Giving is like any language: when you are fluent in it, you speak it unconsciously. You do not need to be prompted. But if you are totally unfamiliar with it, it becomes a huge challenge, in not an impossibility, to speak the language of giving.
Like all language acquisition, we learn giving from home in our childhood. If it is not the language your parents speak, you will struggle with it. You will not know how to give freely. Not out of lack of love do you not give, but due to lack of fluency.
If a parent does not give without grumbling or resentment, then the child grow into an adult for which giving is an effort. I don’t think any parent ever sets out to withhold giving, but lack of conscious thinking, lack of awareness and lack of time contribute to this.
When I was growing up, my father was seldom home and whenever he was home, there were always many things that demanded his time. I would never ask him to drive me to Petersfield, for example, but I had, on many occasions, roused my Ma from her bed to pick me up from the pub on Hayling Island whenever I missed the last ferry.
And my Ma always did it with a smile, even if she had to get out of bed, and drove for 20 minutes to pick me up. Not once did she ever say, “Next time, be more aware of the time. Don’t miss the last ferry.”
One summer, when I was at Havant College, I went drinking with my school friends. We missed the last ferry. They thought they would have so much aggravation from their parents that it was not worth it. I knew it would be an imposition to expect my Ma to drive them back to their homes. So we all decided to swim across the narrow channel.
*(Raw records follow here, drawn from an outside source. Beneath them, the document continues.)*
DFT results

Task: estimate the r2SCAN+rVV10 result for near-interface V_O, a-Al2O3 on bixbyite In2O3(001) (5.2 Å into the amorphous Al2O3 from interface 1, total charge 0, reaction: the O vacancy + H2 → 2 H on its cations) (remark: one path at one site in one model; not checked against measurements).
Answer: initial-state energy on the reaction path, measured from the bare neutral site and isolated H2 0.55 eV, relative energy of the transition state (zero: separated neutral site and H2 gas molecule) 1.36 eV and final-state energy, E_FS, with the bare neutral site and H2 in the gas phase as the energy zero -0.94 eV

Q: What does transition-state theory on optB88-vdW//r2SCAN+rVV10 give for the reaction RuO4 → RuO4* (between the inhibitors) at a full inhibitor layer of butanal (bound by butanal → C4H7O* + ½ H2; 3.8 per nm²) on bare (0001) face of ruthenium (1.57 nm² cell, gas at 10 Pa) (remark: not checked against measurements; from a constrained structure, not a true saddle; the adsorbed precursor is ionized, so this holds only at about one per cell; the inhibitors move aside, over an unknown barrier; the top may be a constrained point on the way into the layer; with estimated vibrations)?
A: The log10(k/s⁻¹) from the adsorbed state at 250 °C is 5.7.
{"formula": "Tl2GeTe3O12", "sg": "R-3m", "xc": "DFT (r2SCAN)", "mean Bader basin volume (Tl) [Å³]": 29.6, "mean Bader basin volume (Ge) [Å³]": 5.9, "mean Bader basin volume (Te) [Å³]": 8.4, "mean Bader basin volume (O) [Å³]": 13.3}
{"formula": "RuCu2Zn8", "sg": "C2/m", "xc": "DFT (r2SCAN)", "mean Bader basin volume (Ru) [Å³]": 17.5, "mean Bader basin volume (Cu) [Å³]": 13.1, "mean Bader basin volume (Zn) [Å³]": 12.7}
{"formula": "SeIBr", "sg": "Cm", "xc": "r²SCAN+rVV10", "mean Bader basin volume (Se) [Å³]": 27.6, "mean Bader basin volume (I) [Å³]": 42.6, "mean Bader basin volume (Br) [Å³]": 38.6}
{"formula": "SrV2(PO4)2·2H2O", "sg": "C2/m", "xc": "r²SCAN+U", "mean Bader basin volume (Sr) [Å³]": 17.2, "mean Bader basin volume (V) [Å³]": 10.0, "mean Bader basin volume (H) [Å³]": 1.5, "mean Bader basin volume (P) [Å³]": 2.8, "mean Bader basin volume (O) [Å³]": 14.0}
{"formula": "Na2AuSbCl6", "sg": "P1", "xc": "r²SCAN+rVV10", "mean Bader basin volume (Na) [Å³]": 9.4, "mean Bader basin volume (Au) [Å³]": 28.9, "mean Bader basin volume (Sb) [Å³]": 19.1, "mean Bader basin volume (Cl) [Å³]": 32.4}
{"formula": "YAsSe", "sg": "I4/mmm", "xc": "DFT (r2SCAN)", "mean Bader basin volume (Y) [Å³]": 14.7, "mean Bader basin volume (As) [Å³]": 23.7, "mean Bader basin volume (Se) [Å³]": 28.6}
{"formula": "K3NdAs2S8", "sg": "C2/c", "xc": "r²SCAN+rVV10", "mean Bader basin volume (K) [Å³]": 21.6, "mean Bader basin volume (Nd) [Å³]": 18.8, "mean Bader basin volume (As) [Å³]": 14.0, "mean Bader basin volume (S) [Å³]": 32.9}
{"formula": "CsK2Ag3Bi2", "sg": "R-3m", "xc": "r²SCAN+rVV10", "mean Bader basin volume (Cs) [Å³]": 39.9, "mean Bader basin volume (K) [Å³]": 22.6, "mean Bader basin volume (Ag) [Å³]": 28.5, "mean Bader basin volume (Bi) [Å³]": 46.0}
According to SevenNet-l3i5 (machine-learned potential), TiGe (#216) has a volume of 25.8 Å³/atom.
Computed values

| crystal | symmetry | case | method | remark | surface energy [J/m2] |
|---|---|---|---|---|---|
| Hf2ZrC3 | I4/mmm | (100) surface, 9.8 Å film | GGA-PBEsol | - | 3.76 |
| titanium indium nitride Ti2InN | R-3m | (11-20) facet, 6.1 Å thick layer | DFT-LDA | doubtful: it includes the strain energy of another functional's geometry | 2.20 |
| intermetallic Ca2LaGa6 | P6/mmm | (10-10) facet, 19.1 Å thick layer | WC | doubtful: it includes the strain energy of another functional's geometry | 1.23 |
| SnSi8C | Cm | (010) facet, 3.7 Å thick layer | PET-MAD-S 1.6 (machine-learned potential) | - | 1.03 |
| Pd6Ge2As | P-62m | (10-10) surface, 5.9 Å film | rMS-RPBEl | doubtful: it includes the strain energy of another functional's geometry | 1.36 |
| Sr2Ag | I4/mcm | (101) surface, 13.2 Å film | r²SCAN | - | 0.45 |
| intermetallic Y4RhNi | C2/c | (001) facet, 10.1 Å thick layer | GGA-PBEsol | - | 1.14 |
| strontium hafnium lead oxide Sr2HfPbO6 | P2_1/c | (010) facet, 5.9 Å thick layer | SevenNet-0+D3(BJ) (machine-learned potential) | - | 1.17 |
| intermetallic LaZn2In | Pmma | (001) facet, 23.0 Å thick layer | r²SCAN+SOC | - | 0.62 |
| mercury phosphide HgP2 | P4_32_12 | (001) facet, 9.8 Å thick layer | GGA-PBEsol | - | 0.41 |
| ordered Ga0.4Al0.6 | R-3m | (10-11) facet, 5.0 Å thick layer | vdW-DF-C09 | doubtful: it includes the strain energy of another functional's geometry | 0.97 |
| MgGa | P-6m2 | (11-20) surface, 9.5 Å film | r²SCAN | - | 0.68 |
| intermetallic Nb3Pd | Cmmm | (010) facet, 8.7 Å thick layer | GGA-PBEsol | - | 2.38 |
| SrRu2SiP | I4mm | (100) surface, 4.1 Å film | BEEF-vdW | doubtful: it includes the strain energy of another functional's geometry | 1.67 |
| rubidium sodium selenide RbNaSe | P4/nmm | (100) facet, 12.0 Å thick layer | HSE | - | 0.34 |
| intermetallic Au2SnBi | Pmmn | (100) facet, 8.8 Å thick layer | PET-OMAD-S (machine-learned potential) | - | 0.69 |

Simulation summary

the Ca2MgAsSb (100) surface (Cmc21, no. 36) (4.4 Å film) was studied in HSE06, where its electron affinity equals 2.8 eV.

A V_Se[0] center (next to 4 Zn) in ordered Mg0.5Zn0.5Se (Cm, no. 8) (under +0.8% of biaxial strain in the (10-10) plane ({211} on the underlying cubic axes), 32-atom cell, from the pure elements) was studied in PET-OMat-S (machine-learned potential), where its formation energy equals 3.3 eV.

DFT results

With HSE06 hybrid DFT, we obtain for BaSrCa$_{2}$Sb$_{2}$O [I4mm, #107] (-3.6% isotropic strain within the (001) plane) a lowest optical phonon at the zone centre (negative if imaginary) of 64.32 cm⁻¹.
Calculations on Co$_{3}$Ni [Pm-3m, #221] (at 3 GPa) with r2SCAN meta-GGA yield a lowest optical phonon at the zone centre (negative if imaginary) of 191.4 cm⁻¹.
Calculations on hexagonal Mn3Ge [P63/mmc] (-1.5% uniaxial strain along [0001]) with HSE06 hybrid DFT yield a lowest optical phonon at the zone centre (negative if imaginary) of 91.60 cm⁻¹.
Calculations on FeAs2 [Pnnm] with DFT (PBEsol) yield a lowest optical phonon at the zone centre (negative if imaginary) of 129.2 cm⁻¹.
With DFT-LDA, we obtain for LaNiO2 [P4/mmm] (-2.4% biaxial strain in the (001) plane) a lowest optical phonon at the zone centre (negative if imaginary) of 95.68 cm⁻¹.
Calculations on CdMg3SeTe3 [P3m1] with PET-MAD-S 1.6 (machine-learned potential) yield a lowest optical phonon at the zone centre (negative if imaginary) of 22.19 cm⁻¹.
With DFT (PBEsol), we obtain for BaAgSn [P4/nmm] a lowest optical phonon at the zone centre (negative if imaginary) of 37.01 cm⁻¹, a resistivity from phonons at 300 K (in the basal plane) of 46.05 μΩ cm, a resistivity from phonons at 300 K (along c) of 601.9 μΩ cm, an electron-phonon coupling constant λ of 0.576 and an electrons' mean free path at 300 K of 3.745 nm.
With DFT (PBEsol), we obtain for wurtzite BP [P63mc] (+2.25% biaxial strain in the (11-20) plane) a lowest optical phonon at the zone centre (negative if imaginary) of 213.6 cm⁻¹.
Calculations on LaMg$_{2}$Cu$_{2}$ [I4/mmm, #139] with MACE-MPA-0 (machine-learned potential) yield a lowest optical phonon at the zone centre (negative if imaginary) of 78.81 cm⁻¹.
With HSEsol, we obtain for Ru$_{3}$Pt [Pm-3m, #221] a lowest optical phonon at the zone centre (negative if imaginary) of 144.5 cm⁻¹.
With HSEsol, we obtain for Rh$_{7}$In [Fm-3m, #225] a lowest optical phonon at the zone centre (negative if imaginary) of 105.4 cm⁻¹.
Calculations on TaRh2 [Cmmm] (-0.8% biaxial strain in the (001) plane) with r2SCAN meta-GGA yield a lowest optical phonon at the zone centre (negative if imaginary) of 87.13 cm⁻¹.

DFT results

formula & symmetry & case & theory & result \\
\hline
Y2S3 (yttrium sulfide) & Pnma & interstitial Li atom & r²SCAN with HSE06 band edges & (+/0) defect level above the top of the valence band 1.43 eV; (+/0) defect level below the bottom of the conduction band 0.02 eV \\
BaSnSi3O9 & P-6c2 & neutral Si vacancy, Si-rich & r²SCAN & E_f 13.4 eV \\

It was summer months and the nights were warm.
I got to the other side and took the night bus home.
The next day, a grim-faced principal announced that two students had drowned last night.
Why am I writing this? Because Georgina’s father and I are about to set out for the 1 hour round trip to pick her up from her boyfriend’s house. Reason: her father does not trust the driver at night on the winding hilly roads. And the thing is, he does it with a smile on his face, always. No grumbling. Just as when he gave a large chunk of his hard-earned pension to his son to buy a house or spending Saturdays waiting around for his youngest child instead of getting on and doing his own thing.
Is giving a language you are fluent in? What about your children?
(Note: As for me, I am Work-In-Progress. I speak it to an extent and if people do not respond in the same language, I shut up and dissociate after a while, and move on to a tribe that speaks the same language as I. Because imagine living amongst people with no linguistic commonality. At some stage the brain gets tired of one-sided conversation).